+108 We have a line that passes through points (2,3) and (5,-1).
Using the formula's:
\(y-y_{a}=m(x-x_{a})\)
\(m=\frac{y_{2}-y_{1}}{x_{2}-x_{1}}\)
We get 2 equations.
Equation (a)
\(y+1=-\frac{4}{3}(x-5)\)
Equation (b)
\(y-3=-\frac{4}{3}(x-2)\)
Both of these equations are equal to:
Equation (c)
\(3y=-4x+17\)
Can you please explain the process of changing equations a and b to equation c?
Thanks !
+118608 Hi Kreyn,
I like the way you worded your question.
Let's see.
\(y+1=\frac{-4}{3}(x-5)\\ \mbox{Multiply both sides by 3}\\ 3(y+1)=-4(x-5)\\ 3y+3=-4x+20\\ 3y=-4x+20-3\\ 3y=-4x+17\)
Maybe you would like to try the second one yourself?
Ask if you do not understand any of my answer. :)
+108 Oh okay, so multiply equation b by 3 and add 9 to each side!
\(y-3=-\frac{4}{3}(x-2)\)
\(3(y-3)=3(-\frac{4}{3}(x-2))\)
\(3y-9=-4x+8\)
\(3y=-4x+17\)
Is there is a rule I can use for different cases.

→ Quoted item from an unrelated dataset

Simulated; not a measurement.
{"formula": "CaSb3O4Br3", "space_group": "I4mm", "property": "orbital make-up of the electronic states", "method": {"name": "r²SCAN+rVV10, with Löwdin's projections of the states", "program": "our DFT code", "known_error": "In our tests on 61 crystals, our DFT code and VASP agreed within 0.05 eV on a centre and 1 point on a share nine times in ten, but another choice of orbitals often changes a share by 10 to 60% of itself, and typically moves a centre by 0.1 eV, or by 0.3 for an early metal's d and 0.7 for a metal's p."}, "notes": ["Our DFT code projects the states on free atoms' orbitals, made orthogonal by Löwdin's method, and our own script averages over energy, so counts and shares are approximate.", "A shell's centre is the mean energy of the middle 80% of its filled states, over all its element's atoms, and its marks are the means around their 10% and 90% points. Its count includes its share of the bonds, so a formally empty shell has one too.", "What a shell has below the lowest energy that is counted, as in the 2s bands of N, O and F, is left out, so its count can be short.", "Energies are from the valence-band top, and states are counted down to −12 eV, or −17 for Sb 5s. A shell may have gaps between its marks, so its centre is a mean and needn't be a level. Weight in a distant band can pull a mark far out, and the centre too.", "The shares of the highest filled and the lowest empty state are means over any states that are degenerate with them. Those within 0.3 eV can differ, since a flatter band nearby can outweigh that state.", "The rest of the states lies in shells that aren't named, such as most elements' outer s, or in no orbital, as between the atoms. Most metals' empty p shells aren't projected on, so their neighbours' counts and shares take in part of that weight.", "The empty d shell of Ca is projected on for the shares, and not for the counts.", "The d shell of Ca is wide enough to take in part of the neighbours' states, so its weight in the filled states can be too high.", "These states are calculated without spin–orbit coupling, which would split Br 4p and Sb 5p.", "The remaining notes are on the crystal's structure and ground state.", "The gap in r²SCAN+rVV10 is typically 20 to 30% too narrow, by our tests."], "values": {"filled_shells": {"Sb 5s": {"electrons_per_atom": 1.7, "centre_eV": -7.24, "lower_mark_eV": -10.5, "upper_mark_eV": -1.0}, "Sb 5p": {"electrons_per_atom": 1.5, "centre_eV": -4.56, "lower_mark_eV": -7.0, "upper_mark_eV": -1.4}, "O 2p": {"electrons_per_atom": 5.0, "centre_eV": -3.87, "lower_mark_eV": -7.9, "upper_mark_eV": -1.1}, "Br 4p": {"electrons_per_atom": 5.5, "centre_eV": -2.26, "lower_mark_eV": -4.3, "upper_mark_eV": -1.0}}, "shares_within_0.3_eV_of_the_valence_band_top_percent": {"O 2p": 45, "Br 4p": 19, "Sb 5s": 17, "Sb 5p": 15, "Ca 3d": 1, "the rest": 3}, "shares_within_0.3_eV_of_the_conduction_band_bottom_percent": {"Sb 5p": 73, "O 2p": 3, "Sb 5s": 2, "Br 4p": 2, "the rest": 19}, "shares_of_the_highest_filled_state_percent": {"O 2p": 45, "Sb 5s": 20, "Sb 5p": 18, "Br 4p": 14, "Ca 3d": 1, "the rest": 2}, "shares_of_the_lowest_empty_state_percent": {"Sb 5p": 76, "Sb 5s": 2, "Br 4p": 1, "the rest": 21}}, "structure": {"cell": {"a": 3.795, "c": 29.187}, "sites": [["Ca", "2a", 0, 0, 0], ["Sb", "2a", 0, 0, 0.2756], ["Sb", "2a", 0, 0, 0.4215], ["Sb", "2a", 0, 0, 0.6926], ["O", "4b", 0, 0.5, 0.2354], ["O", "4b", 0, 0.5, 0.4524], ["Br", "2a", 0, 0, 0.1419], ["Br", "2a", 0, 0, 0.5505], ["Br", "2a", 0, 0, 0.8313]], "relaxed_in": "r²SCAN+rVV10", "starting_structure": "a calculated one, made by putting other elements into a structure from the Materials Project or the Crystallography Open Database and relaxing it with the learned potential PET-OMat"}, "ground_state": {"method": "r²SCAN+rVV10", "program": "our DFT code", "energy_above_hull_meV_per_atom": 36, "magnetic_order": "none"}, "run_times": {"this_property": ["Our DFT code, r²SCAN+rVV10 single point with density of states, 2 runs (11 atoms, 7×7×7 k-mesh, 15×15×15 k-mesh for the density of states): 65 to 82 s each on 16 vCPUs (Intel Xeon).", "Of these, the runs added for the analysis of the shells (methods run: r²SCAN+rVV10) used 17 vCPU-minutes.", "Of these, the runs added for the analysis of the band edges (methods run: r²SCAN+rVV10) used 22 vCPU-minutes.", "A calculation may also rest on runs that weren't added for it."]}}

For example If I did not know equation (c), what would I start with to try to equalize the 2 equations? I see that 3 is the y coordinate of the first point. Would you try to multiply each equation by one of the point coordinates and then see which 2 best fits? Does each equation have to be multiplied by the same variable?
Thanks heaps!
+118608 Hi Kryn,
Sorry about the answering delay :/
You will get the hang of these types of equation rearranging quite easily I think.
It just takes a bit of practice.
The idea is always to keep the 'equation balanced'
So you decide what will help you get to the end that you want and then you have to ALWAYS do the same thing to both sides.

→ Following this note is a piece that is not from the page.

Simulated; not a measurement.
{"formula": "SmNiGa2", "space_group": "Cmmm", "property": "shifts of the vibrations at Γ with pressure", "method": {"name": "harmonic modes at Γ, from force constants by perturbation theory in r²SCAN, in cells with 2% less and more volume, with the shape and atoms relaxed", "program": "Our DFT code, with our own scripts for the modes and their slopes", "known_error": "In our only test on a metal, Sb, the slope was nearly twice the measured one, while in 14 insulators without moments, half of 62 measured slopes, all under 10 cm⁻¹ per GPa, were met within 0.4."}, "notes": ["A Grüneisen parameter is −d ln ν/d ln V, and a slope is that times the frequency over the bulk modulus, both at zero pressure and 0 K.", "In our tests, two codes' Grüneisen parameters differed by up to 0.15 for lines above 170 cm⁻¹, and mostly by up to 0.4 for those from 90 to 150, and none under 90 was compared. For a line near 90 cm⁻¹ that pressure softens fast, they were −5.9 and −4.4.", "In our tests on 20 non-magnetic metals in r²SCAN, 1.5 times the k-points along each axis changed the highest line's Grüneisen parameter by 3% or less in 18, and by 10 and 14% in the other two.", "The k-points can move a metal's low modes far: in our tests a denser mesh raised one by half in one metal, and made a large imaginary one real in another.", "Our tests of these vibrations against measurement had no crystal with a partly filled 4f shell in the core.", "The remaining notes are on the crystal's structure and ground state.", "Sm is calculated as trivalent, with its 4f electrons held in the core, so their moment and levels are left out. Its PAW file is pslibrary's, regenerated with an added f projector that was set by agreement with VASP."], "caution": "Some of these results are doubtful; see the notes after them.", "structure": {"cell": {"a": 4.137, "b": 17.349, "c": 4.1}, "sites": [["Sm", "4i", 0, 0.358, 0], ["Ni", "4j", 0, 0.0733, 0.5], ["Ga", "2a", 0, 0, 0], ["Ga", "2c", 0.5, 0, 0.5], ["Ga", "4j", 0, 0.2093, 0.5]], "relaxed_in": "r²SCAN", "starting_structure": "a calculated one from the Materials Project"}, "values": {"highest_mode_slope_cm-1_per_GPa": 4.4, "highest_mode_gruneisen_parameter": 1.59, "least_gruneisen_parameter_of_modes_from_50_cm-1": 1.2, "modes": [{"frequency_cm-1": 74, "symmetry": "B3g", "allowed_in": "Raman", "gruneisen_parameter": 1.7, "slope_cm-1_per_GPa": 1.3, "kinetic_energy_and_motion": "Sm 66%, Ga 34%"}, {"frequency_cm-1": 80, "symmetry": "B3u", "allowed_in": "infrared", "gruneisen_parameter": 1.7, "slope_cm-1_per_GPa": 1.4, "kinetic_energy_and_motion": "Ni 43%, Ga 34%, Sm 23%"}, {"frequency_cm-1": 86, "symmetry": "B1u", "allowed_in": "infrared", "gruneisen_parameter": 1.6, "slope_cm-1_per_GPa": 1.4, "kinetic_energy_and_motion": "Ni 40%, Ga 37%, Sm 23%"}, {"frequency_cm-1": 89, "symmetry": "B1g", "allowed_in": "Raman", "gruneisen_parameter": 2.0, "slope_cm-1_per_GPa": 1.8, "kinetic_energy_and_motion": "Sm 97%"}, {"frequency_cm-1": 104, "symmetry": "Ag", "allowed_in": "Raman", "gruneisen_parameter": 2.0, "slope_cm-1_per_GPa": 2.1, "kinetic_energy_and_motion": "Sm 100%"}, {"frequency_cm-1": 117, "symmetry": "B3u", "allowed_in": "infrared", "gruneisen_parameter": 1.2, "slope_cm-1_per_GPa": 1.4, "kinetic_energy_and_motion": "Ga 95%"}, {"frequency_cm-1": 118, "symmetry": "B1u", "allowed_in": "infrared", "gruneisen_parameter": 1.8, "slope_cm-1_per_GPa": 2.1, "kinetic_energy_and_motion": "Ga 86%"}, {"frequency_cm-1": 125, "symmetry": "B3g", "allowed_in": "Raman", "gruneisen_parameter": 1.5, "slope_cm-1_per_GPa": 1.8, "kinetic_energy_and_motion": "Ga 66%, Sm 34%"}, {"frequency_cm-1": 126, "symmetry": "B2u", "allowed_in": "infrared", "gruneisen_parameter": 1.9, "slope_cm-1_per_GPa": 2.3, "kinetic_energy_and_motion": "Sm 48%, Ga 33%, Ni 19%"}, {"frequency_cm-1": 135, "symmetry": "B1u", "allowed_in": "infrared", "gruneisen_parameter": 1.5, "slope_cm-1_per_GPa": 2.0, "kinetic_energy_and_motion": "Ga 73%, Sm 22%"}, {"frequency_cm-1": 138, "symmetry": "B3u", "allowed_in": "infrared", "gruneisen_parameter": 1.4, "slope_cm-1_per_GPa": 1.9, "kinetic_energy_and_motion": "Ga 66%, Sm 32%"}, {"frequency_cm-1": 154, "symmetry": "B2u", "allowed_in": "infrared", "gruneisen_parameter": 1.6, "slope_cm-1_per_GPa": 2.5, "kinetic_energy_and_motion": "Ga 100%"}, {"frequency_cm-1": 162, "symmetry": "B1g", "allowed_in": "Raman", "gruneisen_parameter": 1.7, "slope_cm-1_per_GPa": 2.7, "kinetic_energy_and_motion": "Ni 99%"}, {"frequency_cm-1": 164, "symmetry": "B2u", "allowed_in": "infrared", "gruneisen_parameter": 1.6, "slope_cm-1_per_GPa": 2.6, "kinetic_energy_and_motion": "Ga 92%"}, {"frequency_cm-1": 169, "symmetry": "B3g", "allowed_in": "Raman", "gruneisen_parameter": 1.9, "slope_cm-1_per_GPa": 3.2, "kinetic_energy_and_motion": "Ni 100%"}, {"frequency_cm-1": 194, "symmetry": "Ag", "allowed_in": "Raman", "gruneisen_parameter": 1.38, "slope_cm-1_per_GPa": 2.7, "kinetic_energy_and_motion": "Ga 72%, Ni 28%"}, {"frequency_cm-1": 234, "symmetry": "B1g", "allowed_in": "Raman", "gruneisen_parameter": 1.93, "slope_cm-1_per_GPa": 4.5, "kinetic_energy_and_motion": "Ga 97%"}, {"frequency_cm-1": 248, "symmetry": "B2u", "allowed_in": "infrared", "gruneisen_parameter": 1.82, "slope_cm-1_per_GPa": 4.5, "kinetic_energy_and_motion": "Ni 64%, Ga 36%"}, {"frequency_cm-1": 261, "symmetry": "B3u", "allowed_in": "infrared", "gruneisen_parameter": 1.62, "slope_cm-1_per_GPa": 4.2, "kinetic_energy_and_motion": "Ga 65%, Ni 35%"}, {"frequency_cm-1": 271, "symmetry": "B1u", "allowed_in": "infrared", "gruneisen_parameter": 1.86, "slope_cm-1_per_GPa": 5.0, "kinetic_energy_and_motion": "Ga 64%, Ni 36%"}, {"frequency_cm-1": 276, "symmetry": "Ag", "allowed_in": "Raman", "gruneisen_parameter": 1.59, "slope_cm-1_per_GPa": 4.4, "kinetic_energy_and_motion": "Ni 72%, Ga 27%"}], "bulk_modulus_GPa": 100, "percent_change_of_axes_for_1_percent_of_volume": {"a": 0.33, "b": 0.26, "c": 0.41}}, "ground_state": {"method": "r²SCAN", "program": "our DFT code", "energy_above_hull_meV_per_atom": 0, "magnetic_order_without_4f_moments": "none"}, "notes_on_the_results": {"notes": ["If it's really a metal, free electrons largely hide the infrared lines.", "A separate calculation of its harmonic spectrum, by frozen waves, found no imaginary mode at its own wavevectors.", "The remaining notes are on the crystal's structure and ground state.", "Learned potentials relaxed some other structures of this formula and put them higher, and DFT didn't calculate them, so one may still be lower."]}, "run_times": {"this_property": ["Our DFT code, r²SCAN relaxation in a fixed cell, 8 runs (8 atoms, 576 k-points): from 12 s to 24 s (both of those: 2 steps) on 16 vCPUs, summing to 2.4 min.", "Our DFT code, r²SCAN DFPT Γ-point phonons with their ground state, 3 runs (8 atoms, 576 k-points): 23 to 32 min each on 16 vCPUs (Intel Xeon), summing to 86 min.", "Together these used 24 vCPU-hours."]}}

So say you want to get from
\(y+1=-\frac{4}{3}(x-5)\)
to
\(y-3=-\frac{4}{3}(x-2)\)
Lets take a look 
\(y+1=-\frac{4}{3}(x-5)\)
First I want y-3 on the left so if I subtract 4 on the left that will work. BUT I must do the same on the right side.
\(y+1-4=-\frac{4}{3}(x-5)-4\\ y-3=-\frac{4}{3}(x-5)-4\\ y-3=-\frac{4}{3}(x-5)-\frac{4*3}{3}\\ y-3=-\frac{4}{3}(x-5)-\frac{4}{3}*3\\ \mbox{Factorize out the }\frac{-4}{3}\\ y-3=-\frac{4}{3}(x-5+3)\\ y-3=-\frac{4}{3}(x-2)\\ \)
I could also have expanded the bracket as the 3rd step and then collected like terms and factorize the -4/3 again afterwards. The answer would have been the same.
I hope that helps but by all means aske more questions if you want more help or clarification. 
----------------------------------------------
When you sove equations you are 'undoing' calculations so you do it in the opposite order to BODMAS. :)